Movie Theater Skepticism Breeds Net Lease Opportunity
- Oct 18, 2017
The net lease marketplace is as crowded as ever. Whether its retired apartment owners exchanging into net lease assets in order to accommodate a simplified life, foreign investors seeking the safety of long-duration stabilized assets or net lease REITs needing to deploy capital, the competition for single-tenant net lease properties is at all-time highs. For many, the low cap rate environment of retail assets does not provide sufficient returns. For others, the scale of office or industrial assets is too much. The specialty entertainment industry, specifically movie theaters, has proved an interesting sub-sector that has left the net leased investor landscape divided about the long-term viability of the concept at large.
The movie theater industry’s struggles have been well-publicized. AMC, Regal and Cinemark stocks are all down from their prices year to date, despite the S&P 500 and DJIA growing over 14 percent year-to-date.
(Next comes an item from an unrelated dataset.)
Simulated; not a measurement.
{"material": "amorphous Si₈₇La₁₃ oxynitride with 27% N", "family": "silicate, aluminate and oxynitride glasses", "design": {"Al": 0, "Mg": 0, "Sr": 0, "La": 13, "Y": 0, "Sc": 0, "Ta": 0, "Ti": 0, "nitrogen": 27}, "nominal_atomic_percent": {"Si": 32.16, "La": 4.81, "O": 46.01, "N": 17.02}, "method": "One small cell of this glass, which a learned potential quenched from the melt. r²SCAN in the DFT code relaxed the atoms without spin, in a cell whose volume the potential had set, and HSE06 was run on the result. A gap lies between a cell's highest filled and lowest empty levels at Γ, so tail and defect states count. The formation energy is from the elements' crystals and O₂ and N₂ molecules, with no correction. The quench is many orders of magnitude faster than any real melt's, and the glass has no hydrogen or pores, so a deposited film may be denser or lighter. This composition may crystallise, unmix or lose nitrogen when it is really melted.", "check_against_measurements": "None of these values has been checked against measurements.", "atoms_in_the_cell": {"La": 3, "N": 13, "O": 37, "Si": 26}, "shows_crystalline_order": false, "formation_energy_ev_per_atom": -2.412, "r2scan_gap_ev": 3.847, "hse06_gap_ev": 4.993, "relaxation": {"converged": true, "steps": 7, "energy_change_ev": -0.168, "largest_force_left_ev_per_angstrom": 0.046}, "structure_from_the_learned_potential": {"cubic_cell_side_angstrom": 10.225, "positions_angstrom": {"La": [[0.917, 9.407, 8.355], [6.535, 7.526, 9.998], [5.134, 2.133, 3.916]], "N": [[2.581, 3.372, 0.053], [4.852, 4.658, 1.378], [4.308, 10.201, 2.831], [3.299, 8.829, 9.583], [7.712, 7.145, 7.917], [9.901, 5.654, 6.412], [7.619, 4.04, 0.632], [7.148, 9.553, 6.436], [6.693, 8.61, 3.75], [10.151, 4.494, 3.815], [0.101, 2.945, 1.729], [5.268, 2.851, 6.392], [1.768, 10.214, 3.842]], "O": [[0.851, 2.024, 9.348], [6.369, 5.792, 3.364], [1.348, 7.25, 7.746], [6.925, 10.119, 9.209], [1.027, 6.785, 4.172], [2.253, 4.528, 2.285], [3.668, 0.898, 5.523], [2.024, 0.888, 1.342], [2.481, 5.747, 5.928], [3.739, 6.07, 3.625], [2.781, 2.26, 7.594], [2.412, 8.477, 1.844], [8.597, 6.736, 4.3], [8.304, 1.304, 0.776], [3.133, 8.249, 4.868], [5.31, 8.212, 7.867], [0.823, 7.716, 10.216], [1.534, 4.488, 8.012], [7.357, 1.953, 7.732], [0.088, 5.704, 1.332], [2.941, 6.223, 0.368], [4.697, 0.581, 8.024], [2.979, 9.318, 7.021], [5.785, 1.975, 0.697], [5.659, 3.753, 8.969], [9.495, 5.672, 9.07], [9.105, 9.716, 4.376], [6.274, 6.97, 5.693], [10.118, 1.843, 4.637], [5.123, 7.519, 1.913], [0.995, 10.049, 6.03], [8.144, 2.773, 2.975], [7.593, 4.481, 7.299], [6.848, 0.971, 4.302], [9.215, 0.137, 7.982], [8.518, 7.49, 0.572], [6.404, 9.637, 1.288]], "Si": [[2.616, 6.735, 4.631], [2.67, 9.988, 2.423], [2.608, 9.746, 5.401], [6.453, 3.311, 7.55], [7.669, 0.371, 7.767], [2.461, 7.801, 0.36], [3.17, 4.706, 0.919], [1.286, 5.816, 7.083], [7.016, 7.003, 4.25], [9.598, 2.933, 3.619], [1.977, 3.117, 8.672], [4.971, 5.981, 2.57], [6.828, 0.715, 0.406], [1.399, 2.211, 0.688], [0.656, 4.579, 2.271], [9.937, 5.942, 4.734], [9.789, 6.636, 0.137], [7.493, 9.807, 4.743], [5.514, 9.075, 2.576], [4.165, 1.697, 6.932], [4.084, 9.277, 8.197], [6.033, 3.649, 0.347], [8.621, 5.743, 7.641], [0.291, 0.248, 4.609], [8.501, 2.851, 1.325], [6.665, 7.96, 6.92]]}}, "structure_relaxed_by_dft": {"cubic_cell_side_angstrom": 10.225, "positions_angstrom": {"La": [[0.879, 9.381, 8.341], [6.557, 7.557, 9.976], [5.091, 2.136, 3.974]], "N": [[2.557, 3.383, 0.071], [4.845, 4.671, 1.384], [4.31, 10.198, 2.821], [3.342, 8.798, 9.595], [7.744, 7.166, 7.894], [9.916, 5.642, 6.402], [7.604, 4.073, 0.658], [7.121, 9.568, 6.427], [6.703, 8.621, 3.74], [10.122, 4.496, 3.785], [0.085, 2.944, 1.74], [5.247, 2.841, 6.429], [1.768, 10.202, 3.847]], "O": [[0.846, 2.01, 9.375], [6.367, 5.811, 3.353], [1.354, 7.22, 7.744], [6.967, 10.112, 9.204], [1.032, 6.77, 4.153], [2.254, 4.468, 2.325], [3.647, 0.891, 5.552], [2.023, 0.903, 1.364], [2.486, 5.72, 5.913], [3.735, 6.085, 3.604], [2.78, 2.207, 7.649], [2.397, 8.483, 1.839], [8.603, 6.732, 4.309], [8.291, 1.336, 0.767], [3.116, 8.238, 4.885], [5.312, 8.174, 7.857], [0.833, 7.719, 10.195], [1.555, 4.47, 8.01], [7.332, 1.978, 7.793], [0.148, 5.675, 1.27], [2.931, 6.218, 0.425], [4.705, 0.54, 8.029], [2.964, 9.292, 7.034], [5.786, 1.991, 0.639], [5.647, 3.82, 8.982], [9.507, 5.658, 9.038], [9.089, 9.759, 4.417], [6.294, 6.964, 5.681], [10.163, 1.86, 4.61], [5.128, 7.539, 1.906], [0.998, 10.055, 6.039], [8.141, 2.765, 2.98], [7.569, 4.5, 7.293], [6.833, 0.99, 4.29], [9.221, 0.185, 7.888], [8.546, 7.453, 0.575], [6.419, 9.658, 1.283]], "Si": [[2.614, 6.731, 4.638], [2.668, 9.982, 2.436], [2.593, 9.736, 5.427], [6.435, 3.332, 7.568], [7.672, 0.394, 7.753], [2.467, 7.803, 0.36], [3.155, 4.701, 0.949], [1.304, 5.799, 7.083], [7.024, 7.012, 4.238], [9.626, 2.91, 3.569], [1.963, 3.098, 8.692], [4.975, 6.012, 2.561], [6.824, 0.729, 0.385], [1.395, 2.214, 0.702], [0.648, 4.586, 2.269], [9.945, 5.936, 4.731], [9.816, 6.628, 0.092], [7.471, 9.826, 4.744], [5.525, 9.082, 2.562], [4.163, 1.67, 6.967], [4.085, 9.237, 8.191], [6.036, 3.661, 0.347], [8.626, 5.747, 7.624], [0.295, 0.251, 4.623], [8.47, 2.868, 1.332], [6.665, 7.963, 6.908]]}}, "run_times": ["a learned potential's quench at 7 K/ps in LAMMPS, 4 melts to a run, 4 runs (398 to 403 atoms): 5,073 to 5,853 s each on 4 vCPUs (AMD EPYC).", "a learned potential's quench of 6 small cells in LAMMPS (81 atoms): 207 s on 4 vCPUs (AMD EPYC).", "r²SCAN relaxation, 6 runs (79 to 81 atoms): 20 to 80 s each on 16 vCPUs (AMD EPYC, Intel Xeon).", "r²SCAN single point, 6 runs (79 to 81 atoms): 5 to 21 s each on 16 vCPUs (AMD EPYC, Intel Xeon).", "HSE06 single point, 6 runs (79 to 81 atoms): 12 to 60 s each on 16 vCPUs (AMD EPYC, Intel Xeon)."]}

The omnipresence of online streaming services have captured the hearts (and eyes) of journalists, stock pickers and movie buffs alike. Yet, as is true of many newsworthy phenomena, things are not as bad as they seem.
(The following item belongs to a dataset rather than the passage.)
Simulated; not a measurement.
{"formula": "BaTi10O20", "space_group": "P-1", "property": "surface energy and band edges", "of": {"face": "(1 1 -1)", "termination": "2 O, with 3 O at 0.10 Å and Ti10O10 at 1.46 Å beneath it as cut"}, "method": {"name": "r²SCAN+U (U = 1.4 eV on Ti) on a slab", "program": "dft"}, "notes": ["The cut isn't flat, but goes round some atoms.", "In the slab, the orbitals that have a U started from the crystal's own filling. The free atoms were slightly shaken. The outer ions' other fillings weren't searched, and one may lie lower.", "The slab is bare and stoichiometric. A learned potential (PET-OMat) chose its cut and starting positions, from which r²SCAN+U relaxed it.", "The remaining notes are on the crystal's structure and ground state.", "r²SCAN+U can choose the wrong magnetic order, or give one to a crystal that really has none.", "A U can give moments to a compound with one d electron that really has none, as it does the metal SrVO₃, and VO₂, whose ions really pair."], "caution": "Some of these results are doubtful; see the notes after them.", "structure": {"cell": {"a": 8.441, "b": 10.354, "c": 10.372, "alpha": 88.41, "beta": 68.31, "gamma": 67.2}, "sites": [["Ba", "2i", 0.0015, 0.3004, 0.2927], ["Ti", "2i", 0.1788, 0.2141, 0.6827], ["Ti", "2i", 0.1799, 0.8092, 0.2805], ["Ti", "2i", 0.18, 0.6044, 0.0819], ["Ti", "2i", 0.1893, 0.3984, 0.8898], ["Ti", "2i", 0.1898, 1.0009, 0.4856], ["Ti", "2i", 0.4757, 0.4508, 0.2647], ["Ti", "2i", 0.4762, 0.05, 0.8672], ["Ti", "2i", 0.4819, 0.8449, 0.6637], ["Ti", "2i", 0.4913, 0.6403, 0.457], ["Ti", "2i", 0.4927, 0.2476, 0.0659], ["O", "2i", 0.0407, 0.6123, 0.9684], ["O", "2i", 0.0453, 0.0088, 0.3675], ["O", "2i", 0.0422, 0.4077, 0.7626], ["O", "2i", 0.0465, 0.2023, 0.5625], ["O", "2i", 0.0431, 0.8049, 0.1728], ["O", "2i", 0.2946, 0.4006, 0.0346], ["O", "2i", 0.2957, 0.7992, 0.4228], ["O", "2i", 0.3014, -0.0001, 0.6172], ["O", "2i", 0.3044, 0.191, 0.8107], ["O", "2i", 0.2968, 0.6063, 0.221], ["O", "2i", 0.3515, 0.524, 0.4781], ["O", "2i", 0.3547, 0.3112, 0.2664], ["O", "2i", 0.3603, 0.1189, 0.0639], ["O", "2i", 0.3656, 0.7162, 0.6642], ["O", "2i", 0.3657, 0.9173, 0.8623], ["O", "2i", 0.3647, 0.444, 0.7322], ["O", "2i", 0.3653, 0.0459, 0.3329], ["O", "2i", 0.3711, 0.2434, 0.5314], ["O", "2i", 0.368, 0.6458, 0.9383], ["O", "2i", 0.3736, 0.8437, 0.1349]], "relaxed_in": "r²SCAN+U (U = 1.4 eV on Ti)", "starting_structure": "a calculated one from the Materials Project", "slab": {"atoms": 186, "thickness_A": 15.4, "surface_cell": {"a": 10.52, "b": 14.86, "gamma": 73.7}}}, "values": {"surface_energy_J_per_m2": null, "ionisation_energy_eV": null, "electron_affinity_eV": null}, "ground_state": {"method": "r²SCAN+U", "program": "dft", "energy_above_hull_meV_per_atom": 11, "magnetic_order": "ferromagnetic", "kind_of_order_is_decided_in_this_method": false}, "notes_on_the_results": {"notes": ["The slab, or the cell that it's set against, may not have kept the crystal's state of spins and orbitals. So its figures are unreliable, and none is given as a value.", "The cut breaks 13.3 Ti–O (1.98 to 2.06 Å) and 5.3 Ba–O (2.94 to 3.04 Å) bonds per nm², besides 1.3 Ba–O (3.36 Å) contacts, for the two new faces together.", "The remaining notes are on the crystal's structure and ground state.", "The magnetic order is undecided, since the lowest states are too close to rank with confidence.", "The gap depends on the order: in r²SCAN+U and on the same k-points, another state, with opposed spins and no net moment, has a gap that is 0.08 eV wider."], "on_the_method": {"known_error": "None applies, since it gives no value."}}, "run_times": {"this_property": ["The learned potential PET-OMat, first guess at the structure, which DFT may not use (62 atoms): 13 s on 4 vCPUs (Intel Xeon).", "The learned potential PET-OMat, screening and relaxations of candidate slabs, 8 runs: from 8 s (at most 96 atoms) to 21 min (at most 200 atoms, 12 faces) on 16 vCPUs (AMD EPYC), summing to 39 min.", "r²SCAN+U relaxation in a fixed cell, 7 runs (spin-polarised): from 4.2 min (62 atoms, 48 k-points, 8 steps) to 30 min (124 atoms, 9 k-points, cell with vacuum, 14 steps) on 16 vCPUs, summing to 1.9 h.", "r²SCAN+U relaxation in a fixed cell, 3 runs (186 atoms, 6 k-points, spin-polarised, cell with vacuum): from 12 min (8 steps) to 56 min (13 steps) on 32 vCPUs (Intel Xeon), summing to 1.9 h.", "r²SCAN+U single point, 11 runs (spin-polarised): from 45 s (62 atoms, 42 k-points) to 8.8 min (186 atoms, 12 k-points, cell with vacuum) on 16 vCPUs, summing to 43 min.", "r²SCAN+U single point with band energies, 3 runs (spin-polarised): from 25 s (62 atoms, 12 k-points, bands at 1 k-point) to 37 min (186 atoms, 12 k-points, bands at 17 k-points, cell with vacuum) on 16 vCPUs, summing to 38 min.", "HSE06 single point with band energies (62 atoms, 8 k-points, bands at 2 k-points, spin-polarised): 2.6 min on 32 vCPUs (Intel Xeon).", "HSE06 single point (124 atoms, 4 k-points, spin-polarised, cell with vacuum): 6.4 h on 32 vCPUs (Intel Xeon).", "Together these used 329 vCPU-hours.", "These runs were for 6 cuts of its faces together."]}}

Box Office Revenue Remains Strong
The first quarter of 2017 got off to a hot start at the box office, followed by under-performance in the second quarter. What’s important to note, though, is the cumulative annual growth rate for box office revenues has been 9.8 percent over the course of 2015 and 2016, according to net lease REIT EPR Properties. As disposable income continues to increase, spending on nonessential items such as movie theater visits will continue to grow. Therefore, as long as there is demand for movies, movie theaters should be well-positioned to capture this spending.
No Clear Path to Premium Video On-Demand
Despite the buzz surrounding premium video on demand (“PVOD”), there’s no clear-cut solution to implementing this. As AMC Entertainment CEO Adam Aron put it during the firm’s second-quarter conference call, “I can tell you categorically that no one is close to a resolution of this matter.” He added, “There is no industry consensus.” And while studio executives like the idea of reaching a broader audience sooner, they would lose the opportunity to sequence and resell content. Whereas before there were three or four windows where studios could monetize films, with a PVOD-only concept, that opportunity falls to one noted distribution insider.
Improved Theatre Experience
By virtue of the long history of movie theaters, many are outdated. According to data provided by AMC from the last six years, movie theaters in the 12 months following a re-seating renovation experience attendance growth of 57 percent on average and operating cash flow growth of 225 percent on average compared to the 12 months prior. These figures indicate the pent-up demand for updated movie theaters and the revenue potential as new theaters are updated to meet consumer preferences.
As investors become more critical about how to place money into net lease assets, movie theater investment continues to be a breeding ground for debate. According to CoStar, the cap rates for single-tenant movie theater sales have risen 100 basis points in the last five years to a current average of 7.50 percent, with the majority of the increase coming over the last 24 months, mirroring the trends of larger format retail in general. And while movies are not likely to become the in-vogue asset class, they do prove an interesting investment opportunity for groups seeking concepts with long-term viability and higher yields.